■ Task details: According to the text about the REDVID simulation framework, in which programming language is REDVID written?

REDVID Simulation Framework

Description

REDuced VIrtual Detector (REDVID) is a simulation framework and a synthetic data generator written in Python. As a reduced simulator, REDVID simulates the propagation of subatomic particles in a virtual detector model with a given geometry, inspired by the detectors installed at the Large Hadron Collider (LHC). The simulation model is complexity-reduced and is intended for generating source data to train Machine Learning (ML) algorithms and to perform ML-assisted solution exploration. The data is in the form of hit point coordinates in space and trajectory function parameters.

Sample events

A few events from simulations with varying recipes are shown for demonstration purposes. The plots below vary in track definitions. The track count is limited to five to improve legibility. From left to right, these plots depict the full event view, the hit points view and the tracks view, respectively. Note the incorporated detector model geometry as depicted in Figure 1.

Detector geometry
An example virtual detector and its layers

The following plots consider this virtual detector with a 90-degree rotated orientation for plots. Note that the Z-axis has to go through the detector. We keep the scale down in these examples for legibility purposes, i.e., we are generating a low number of tracks per event.

3D space, noisy hit coordinates, linear tracks

A sample event with five linear tracks starting at the geometric origin and being randomly directed. The randomisation of these tracks follows the first track randomisation protocol, i.e., Protocol 1 - Last layer hit guarantee. Refer to our relevant publications for further details on track randomisation protocols. Different views for this event are depicted in Figure 2.

Full event Hit points Tracks
Views for full event, hit points and tracks

3D space, noisy hit coordinates, helical uniform tracks

This example event goes a step further in complexity compared to events with linear tracks. Helical uniform tracks do not occur in realistic settings. However, the generated data sets are of independent value for research. Figure 3 depicts such an event with five helical uniform tracks.

■ Data provided:
First-principles data

1. IrF$_{3}$ in No. 167, CB electrons: r2SCAN + SOC (remark: The undoped crystal's own electrons and holes change the coefficient by 10 μV/K or more up to 10¹⁸ per cm³ at 900 K, and the second set's often at heavier doping and lower temperature too. Those values hang on the gap, and on giving electrons and holes the same relaxation time. r2SCAN usually makes a gap too narrow. HSE06 gives these bands a gap of 3.11 eV) Seebeck coefficient S at T = 900 K and doping concentration 1e+18 cm⁻³ -885 uV/K, Seebeck coefficient S at T = 900 K and doping concentration 1e+19 cm⁻³ -696 uV/K, Seebeck coefficient S at T = 900 K and doping concentration 1e+20 cm⁻³ -498 uV/K, Seebeck coefficient S at T = 900 K and doping concentration 1e+21 cm⁻³ -299 uV/K
2. SrGe$_{2}$B$_{2}$O$_{8}$ in No. 62, at 300 K: r2SCAN meta-GGA third- to second-order force ratio F$_{3}$/F$_{2}$ in percent at classical thermal displacements 13, percentage contribution of four-phonon processes to the scattering of heat-carrying phonons 17, coherences' conductivity κ$_{C}$ as a percentage of total lattice thermal conductivity 16
3. BiAg$_{2}$LaS$_{4}$ in No. 10: HSE06 + SOC Seebeck coefficient α at 600 K without doping 146 uV/K, Seebeck coefficient α at 900 K without doping 137 uV/K
4. AgAlSeS in Cc: r2SCAN meta-GGA maximum thickness-shear electromechanical coupling coefficient k² 5.3 %, maximum effective transverse piezoelectric stress constant of a clamped thin film 0.36 C m⁻², max. energy harvesting FoM 1.8 GPa
5. Ca$_{3}$NF$_{3}$ in No. 221: r2SCAN meta-GGA F$_{vib}$(50 K) 47 meV atom⁻¹, F$_{vib}$(100 K) 45 meV atom⁻¹, F$_{vib}$(200 K) 34 meV atom⁻¹, F$_{vib}$(298 K) 14 meV atom⁻¹, F$_{vib}$(600 K) -89 meV atom⁻¹, F$_{vib}$(1000 K) -283 meV atom⁻¹
6. Zr$_{2}$Y$_{2}$N$_{3}$ in No. 12: r2SCAN meta-GGA highest phonon frequency ω$_{max}$ 529 cm-1, phonon band centre 292 cm-1, Debye temperature from the mean lattice vibrational frequency 560 K, largest gap in the phonon spectrum 97 cm-1, zero-point vibrational energy 54.3 meV atom⁻¹, specific heat c$_{v}$ at 298 K 0.362 kJ/(kg K)
7. PdMnBi$_{2}$O$_{6}$ in No. 146: HSE06 hybrid DFT electronic part of the relative permittivity (ε$_{el}$) 10.7, refractive index 3.27, optical birefringence 0.108, optical reflectivity at photon energies below E$_{g}$ 0.282, optical polarizability 23.5 Å³ per formula unit
8. La$_{2}$BaSe$_{4}$ in No. 62: r2SCAN+rVV10 rms vibrational amplitude of barium along a single axis at T = 298 K 0.103 Å, rms vibrational amplitude of lanthanum along a single axis at T = 298 K 0.095 Å, rms vibrational amplitude of selenium along a single axis at T = 298 K 0.101 Å
9. SnCoMnTi in No. 216: r2SCAN meta-GGA average on-site force constant of Ti 98 N/m, average on-site force constant of Mn 119 N/m, average on-site force constant of Co 67 N/m, average on-site force constant of Sn 169 N/m
10. GaIrTa in No. 189: r2SCAN meta-GGA superconducting gap Δ 0.20 meV, relative width of the superconducting gap distribution 110 %, λ$_{L}$ 76 nm, coherence length 280 nm, γ (with electron-phonon mass enhancement) 3.7 mJ/(K² mol of formula units), N_↑(E$_{F}$) + N_↓(E$_{F}$) 0.34 per eV per atom
11. CaMn2(P2O7)2 in P1: r2SCAN+U (remark: without LO-TO splitting) maximum zone-center phonon frequency (no LO-TO splitting) 1260 cm-1
12. AlPd$_{2}$ in No. 62, at 600 K: r2SCAN meta-GGA ω at 50% κ$_{ph}$ accumulation 60 cm-1, ω at 90% κ$_{ph}$ accumulation 140 cm-1
13. VSr$_{3}$N$_{3}$ in No. 63: r2SCAN meta-GGA highest phonon frequency ω$_{max}$ 789 cm-1, frequency of the uppermost LO branch as q → 0 788 cm-1, phonon band centre 273 cm-1, Debye temperature from the mean lattice vibrational frequency 523 K, largest gap in the phonon spectrum 230 cm-1, zero-point vibrational energy 50.7 meV atom⁻¹
14. Sc$_{3}$AsTe$_{3}$ in No. 176, at 300 K: r2SCAN+rVV10 (remark: metallic, and in good metals electrons carry most of the heat; the lattice part leaves out scattering by electrons, so may be too high) κ$_{ph}$ ∥ a 1.7 W m⁻¹ K⁻¹, phonon thermal conductivity along b 1.7 W m⁻¹ K⁻¹, c-axis phonon thermal conductivity k$_{ph}$ 4.7 W m⁻¹ K⁻¹
15. Ti$_{3}$Ba$_{4}$O$_{10}$ in No. 139, CB electrons: r2SCAN + SOC Seebeck coefficient S at T = 900 K and doping concentration 1e+18 cm⁻³ -648 uV/K, Seebeck coefficient S at T = 900 K and doping concentration 1e+19 cm⁻³ -450 uV/K, Seebeck coefficient S at T = 900 K and doping concentration 1e+20 cm⁻³ -254 uV/K, Seebeck coefficient S at T = 900 K and doping concentration 1e+21 cm⁻³ -96 uV/K
16. MoTe$_{2}$ in No. 187: r2SCAN and r2SCAN+rVV10 static k value 14.0; vs observed: MoTe2 (2H, P63/mmc): static permittivity 22.3 (in the basal plane, infrared reflectivity)
17. NdTiO3 in Pnma: r2SCAN+U rms vibrational amplitude of neodymium along a single axis at T = 298 K 0.071 Å, rms vibrational amplitude of titanium along a single axis at T = 298 K 0.061 Å, rms vibrational amplitude of oxygen along a single axis at T = 298 K 0.081 Å
18. TiTaC2 in P4/mmm: r2SCAN meta-GGA a-axis resistivity at room temperature 15 micro-ohm cm, ρ (I ∥ c) at room temperature 14 micro-ohm cm
19. CuSrSb in No. 194, CB electrons: r2SCAN + SOC (remark: The undoped crystal's own electrons and holes change the coefficient by 10 μV/K or more up to 10²⁰ per cm³ at 300 K, up to 10²⁰ at 600 K and up to 10²¹ at 900 K, and the second set's often at heavier doping and lower temperature too. Those values, of which some even have their sign reversed, hang on the overlap, and on giving electrons and holes the same relaxation time. r2SCAN can close a real gap. HSE06 gives these bands a gap of 0.23 eV) peak thermoelectric power factor per relaxation time at room temperature for a thermopower magnitude of 100 μV/K or more 25 ×10¹⁰ W/(m K² s)
20. post-aragonite BaCO$_{3}$: r2SCAN meta-GGA r.m.s. amplitude of vibration of barium parallel to the a axis at 298 K 0.119 Å, u$_{rms}$(Ba) along b at 298 K 0.089 Å, u$_{rms}$ of Ba along c at 298 K 0.095 Å, r.m.s. amplitude of vibration of carbon parallel to the a axis at 298 K 0.113 Å, u$_{rms}$(C) along b at 298 K 0.092 Å, u$_{rms}$ of C along c at 298 K 0.083 Å
21. α-WB in I41/amd, at 600 K: r2SCAN meta-GGA (remark: metallic, and in good metals electrons carry most of the heat; by r2SCAN, their part is 49 W/(m K) at 300 K; the lattice part leaves out scattering by electrons, so may be too high) κ$_{ph}$ ∥ a 13 W m⁻¹ K⁻¹, phonon thermal conductivity along b 13 W m⁻¹ K⁻¹, c-axis phonon thermal conductivity k$_{ph}$ 10 W m⁻¹ K⁻¹
22. U2(C2O4)F6·2H2O in C2/c: r2SCAN+U highest phonon frequency ω$_{max}$ 3592 cm-1, frequency of the uppermost LO branch as q → 0 3592 cm-1, phonon band centre 671 cm-1, Debye temperature from the mean lattice vibrational frequency 1288 K, largest gap in the phonon spectrum 1765 cm-1, zero-point vibrational energy 124.9 meV atom⁻¹
23. TmSO$_{5}$H in No. 14, at 300 K: r2SCAN meta-GGA lattice thermal conductivity along the a axis within a single 100 nm grain 1.6 W m⁻¹ K⁻¹, b-axis lattice thermal conductivity of a single 100 nm grain 1.3 W m⁻¹ K⁻¹, phonon thermal conductivity in the c direction inside one 100 nm grain 1.7 W m⁻¹ K⁻¹
24. CoBaN$_{3}$ in No. 12, at 300 K: r2SCAN meta-GGA ω at 50% κ$_{ph}$ accumulation 32 cm-1, ω at 90% κ$_{ph}$ accumulation 86 cm-1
Simulation summary

Compound	Symmetry	Functional	Result
SrLa2SnN4	Cmcm	r2SCAN meta-GGA	number of electrons in occupied 5d states per La atom 1.5; DOS-weighted average of E − E_VBM over occupied La 5d states -2.07 eV; number of electrons in occupied 4f states per La atom 0.2; DOS-weighted average of E − E_VBM over occupied La 4f states -1.24 eV; number of electrons in occupied 5s states per Sn atom 1.0; DOS-weighted average of E − E_VBM over occupied Sn 5s states -8.34 eV
YPt2Zn3	P6/mmm, No. 191	r2SCAN meta-GGA	number of electrons in occupied 4d states per Y atom 2.3; band center ε_4d − EF of occupied Y states -2.60 eV; number of electrons in occupied 5d states per Pt atom 9.2; band center ε_5d − EF of occupied Pt states -3.43 eV; number of electrons in occupied 3d states per Zn atom 10; band center ε_3d − EF of occupied Zn states -7.54 eV
VFeIrZn	F-43m, No. 216	r2SCAN meta-GGA	number of electrons in occupied 3d states per Zn atom 9.9; band center ε_3d − EF of occupied Zn states -7.43 eV
Mg2NbPt3Bi3	Cc, No. 9	r2SCAN meta-GGA	number of electrons in occupied 4d states per Nb atom 4.1; band center ε_4d − EF of occupied Nb states -2.88 eV; number of electrons in occupied 5d states per Pt atom 9.1; band center ε_5d − EF of occupied Pt states -4.05 eV; number of electrons in occupied 6s states per Bi atom 1.8; band center ε_6s − EF of occupied Bi states -11.69 eV
Zr6PtO	P-1, No. 2	r2SCAN meta-GGA	number of electrons in occupied 4d states per Zr atom 3.0; band center ε_4d − EF of occupied Zr states -1.80 eV; number of electrons in occupied 5d states per Pt atom 8.8; band center ε_5d − EF of occupied Pt states -4.16 eV; number of electrons in occupied 2p states per O atom 4.8; band center ε_2p − EF of occupied O states -7.19 eV
Pt3CuAs8	R-3, No. 148	r2SCAN meta-GGA	number of electrons in occupied 5d states per Pt atom 8.7; band center ε_5d − EF of occupied Pt states -4.42 eV; number of electrons in occupied 3d states per Cu atom 9.5; band center ε_3d − EF of occupied Cu states -4.00 eV; number of electrons in occupied 4s states per As atom 1.7; band center ε_4s − EF of occupied As states -11.30 eV
NiPtSi2	P4mm, No. 99	r2SCAN meta-GGA	number of electrons in occupied 3d states per Ni atom 8.9; band center ε_3d − EF of occupied Ni states -2.96 eV; number of electrons in occupied 5d states per Pt atom 8.9; band center ε_5d − EF of occupied Pt states -5.37 eV; number of electrons in occupied 3p states per Si atom 2.8; band center ε_3p − EF of occupied Si states -5.53 eV
Bi3TeS2	P-3m1, No. 164	r2SCAN+rVV10	number of electrons in occupied 6s states per Bi atom 1.9; band center ε_6s − EF of occupied Bi states -11.09 eV; number of electrons in occupied 6p states per Bi atom 2.6; number of electrons in occupied 5s states per Te atom 1.9; band center ε_5s − EF of occupied Te states -11.51 eV; number of electrons in occupied 5p states per Te atom 4.3
Cs2SrP2O6	R-3m, No. 166	r2SCAN meta-GGA	number of electrons in occupied 5p states per Cs atom 5.9; DOS-weighted average of E − E_VBM over occupied Cs 5p states -6.83 eV; number of electrons in occupied 3p states per P atom 1.5; DOS-weighted average of E − E_VBM over occupied P 3p states -5.10 eV; number of electrons in occupied 2p states per O atom 5.1; DOS-weighted average of E − E_VBM over occupied O 2p states -2.69 eV
Li2AuSn	F-43m, No. 216	r2SCAN meta-GGA	number of electrons in occupied 5d states per Au atom 9.7; band center ε_5d − EF of occupied Au states -4.94 eV; number of electrons in occupied 5s states per Sn atom 1.5; band center ε_5s − EF of occupied Sn states -7.66 eV; number of electrons in occupied 5p states per Sn atom 3.6; band center ε_5p − EF of occupied Sn states -2.74 eV
NiCu6Zn5	Immm, No. 71	r2SCAN meta-GGA	number of electrons in occupied 3d states per Ni atom 9.1; band center ε_3d − EF of occupied Ni states -1.45 eV; number of electrons in occupied 3d states per Cu atom 9.8; band center ε_3d − EF of occupied Cu states -3.33 eV; number of electrons in occupied 3d states per Zn atom 10; band center ε_3d − EF of occupied Zn states -7.77 eV
LiCe2In3	P6_3/mmc, No. 194	r2SCAN meta-GGA	number of electrons in occupied 5d states per Ce atom 2.2; band center ε_5d − EF of occupied Ce states -1.52 eV; number of electrons in occupied 4f states per Ce atom 1.1; band center ε_4f − EF of occupied Ce states -0.41 eV; number of electrons in occupied 5s states per In atom 1.1; band center ε_5s − EF of occupied In states -5.43 eV
SrCu2Si	R-3m, No. 166	r2SCAN meta-GGA	number of electrons in occupied 3d states per Cu atom 9.8; band center ε_3d − EF of occupied Cu states -3.74 eV; number of electrons in occupied 3p states per Si atom 3.9; band center ε_3p − EF of occupied Si states -3.32 eV
Li3CrPu2S6	C2/m	r2SCAN meta-GGA	number of electrons in occupied 3d states per Cr atom 4.6; DOS-weighted average of E − E_VBM over occupied Cr 3d states -2.74 eV; number of electrons in occupied 6d states per Pu atom 2.1; number of electrons in occupied 5f states per Pu atom 5.3; DOS-weighted average of E − E_VBM over occupied Pu 5f states -0.71 eV; number of electrons in occupied 3p states per S atom 4.8
Ta4Nb5Rh2	C2/m, No. 12	r2SCAN meta-GGA	number of electrons in occupied 5d states per Ta atom 3.9; band center ε_5d − EF of occupied Ta states -2.19 eV; number of electrons in occupied 4d states per Nb atom 4.2; band center ε_4d − EF of occupied Nb states -2.09 eV; number of electrons in occupied 4d states per Rh atom 8.2; band center ε_4d − EF of occupied Rh states -3.39 eV
Na3PaI6Br2	C2/m	r2SCAN+rVV10	number of electrons in occupied 6d states per Pa atom 2.8; number of electrons in occupied 5f states per Pa atom 1.7; DOS-weighted average of E − E_VBM over occupied Pa 5f states -1.05 eV; number of electrons in occupied 5p states per I atom 5.2; DOS-weighted average of E − E_VBM over occupied I 5p states -1.48 eV; number of electrons in occupied 4p states per Br atom 5.8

■ Exercise response: Python